For decades we’ve kicked it between the state and federal level, with each blaming the other. Now it’s Labor either way you look so… expect more blame to be headed the local government way.
And last week Labor came up with a plan. But in pure Canberra style it was nothing buy hype, scam and pipe dreams.
The plan – which made for a wonderful headline – was to build 1.2m homes over the next five years.
What’s not to like about that?
Well for starters, the government isn’t going to be doing any of the building. That’s still left to the states to plan and the private developers to deliver.
So what we have is a plan to ‘facilitate’ all that construction?
Is there money on the table? Sort of. If the states get it done, then they get money on the other side of it.
(Tomorrow, tomorrow.)
But there’s still no real way forward here.
1.2m over five years is 240,000 homes a year.
We’ve only produced anywhere near that amount when we were slapping up highrises in Melbourne, and even then we only produced 230,000.
And it’s actually worse than that, because a lot of completions are on knockdowns – so you can probably shave that number back at least 15%.
At any rate, what Labor’s plan calls for is a record level of construction next year… and the year after that, and the year after that, for five years.
That’s nothing but a pipe dream.
At a time when builders are collapsing all over the place, financing is getting harder to come by, and buyers are getting scared off by rate hikes.
Seriously, how is that happening?
Tim Lawless at Corelogic reckons it’s got Buckley’s chance:
“We’ve never built that many homes in a five-year period in the past and arguably over the next few years at least, it will be a real challenge”.

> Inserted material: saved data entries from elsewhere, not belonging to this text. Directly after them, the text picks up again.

Experimental results

formula, source, cohesive energy [eV per atom]
"BaO (atomization enthalpy at 298 K, from measured heats, 298 K)", lab-measured, 5.12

Band gap
- TaSi2: 0 eV
- Ta2Re3: 0 eV
- LiNb0.3Ta0.7O3: 4.09 eV
- Li3TaO4: 4.65 eV
- YTaO4: 5.1 eV
- KTaO3 (perovskite): 3.57 eV
- RuSiTa: 0 eV
- PbS3Ta: 0 eV
- CuTaN2: 1.5 eV
- Ta3Pd3Te14: 0 eV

Experimental results

[lab-measured] Fe0.25Co0.25Ni0.5 (K1, 293 K): magnetic anisotropy constant = 0.0004 MJ/m³
[lab-measured] Y1Gd0.9Tm1.1Ga0.75Fe4.25O12 (film, uniaxial Ku of [111] epitaxial film, not cubic K1; nominal composition): magnetic anisotropy constant = 0.000895 MJ/m³
[lab-measured] Co (hexagonal, 493 K): magnetic anisotropy constant = 0.08 MJ/m³
[lab-measured] Y3Al0.8Fe4.2O12 (garnet, K1, in 2.8 T field, 77 K): magnetic anisotropy constant = -0.0017 MJ/m³
[lab-measured] Ni (Fm-3m, fcc): magnetic anisotropy constant = -0.00548 MJ/m³
[lab-measured] Fe0.5Co0.1Ni0.4 (473 K): magnetic anisotropy constant = 0.0019 MJ/m³
[lab-measured] Fe0.940Si0.060 (K1; 3.1 wt% Si, 77 K): magnetic anisotropy constant = 0.0425 MJ/m³
[lab-measured] FePt (P4/mmm, L1_0, K1): magnetic anisotropy constant = 7 MJ/m³
[lab-measured] BaCoFe17O27 (W-type hexaferrite, uniaxial constant K1' of hexagonal crystal, 298 K): magnetic anisotropy constant = 0.021 MJ/m³
[lab-measured] Mg0.76Mn0.54Fe1.7O4 (195 K): magnetic anisotropy constant = -0.0108 MJ/m³
[lab-measured] Co0.4Ni0.6 (K1; composition in %, 293 K): magnetic anisotropy constant = -0.0074 MJ/m³
[lab-measured] Fe0.938Si0.062 (3.2 wt% Si, grain-oriented alloy): magnetic anisotropy constant = 0.036 MJ/m³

Experimental results

formula & method & Néel temperature [K] \\
\hline
Ho2NiB10 (Pbam, metamagnetic) & experiment & 11 \\
EuSe (ferromagnetic below 2.8 K) & experiment & 4.6 \\
La0.38Eu0.29Ca0.33MnO3 (perovskite) & experiment & 48 \\
NiO & experiment & 533 \\
Cr3Se4 (C2/m, monoclinic) & experiment & 82 \\
GdFeO3 & experiment & 661 \\
Ho0.95Y0.05Rh2Si2 (upper transition TN1, c-axis moment component) & experiment & 28.6 \\
MnCO3 & experiment & 32.55 \\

C6H5ONS4 (P21/c, 150 K) was studied experimentally, and its unit cell equals 13.30 Å³ per atom.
Another example is SmSF, with an energy gap of 2.53 eV. Take the energy gap of CaLa₂S₄ to be 2.7 eV. The accepted value for the energy gap of Ta₂NiS₅ is 0.27 eV. Cu0.675Ga0.62Ge0.365S2 has a 2.24 eV energy gap. SnP₂S₆ is a semiconductor whose energy gap is approximately 2.3 eV. The conduction band of HfS₂ lies about 1.96 eV above its valence band.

“Housing approvals are already below average and not showing any signs of improving. Construction costs remained high and there’s still an ongoing shortage of skilled workers to build these homes”.
“So there are many foundational factors that need to be fixed before we can start ramping up housing construction, and that will take some time”.
“Even at the height of the construction boom during the five years to December 2019, only 1.086 million dwellings were delivered”.
There is no way.
And what it means is that we can bank on the housing crisis going from bad to worse over the next five years.
There will remain a shortage of rentals and a shortage of places to buy.
And prices will just keep going up and up and up.
JG.
Rita Gorlato says
Hi JG,
Please concentrate on a solution, we know the problem. Surely with your vast experience and the fabulous property community you reach, someone, somewhere out there can make some sense.
What about all the social housing currently boarded up, on large blocks of land.
The infrastructure is in place. Cosmetic reno the existing house, subdivide the land and construct kit homes. Am I missing something?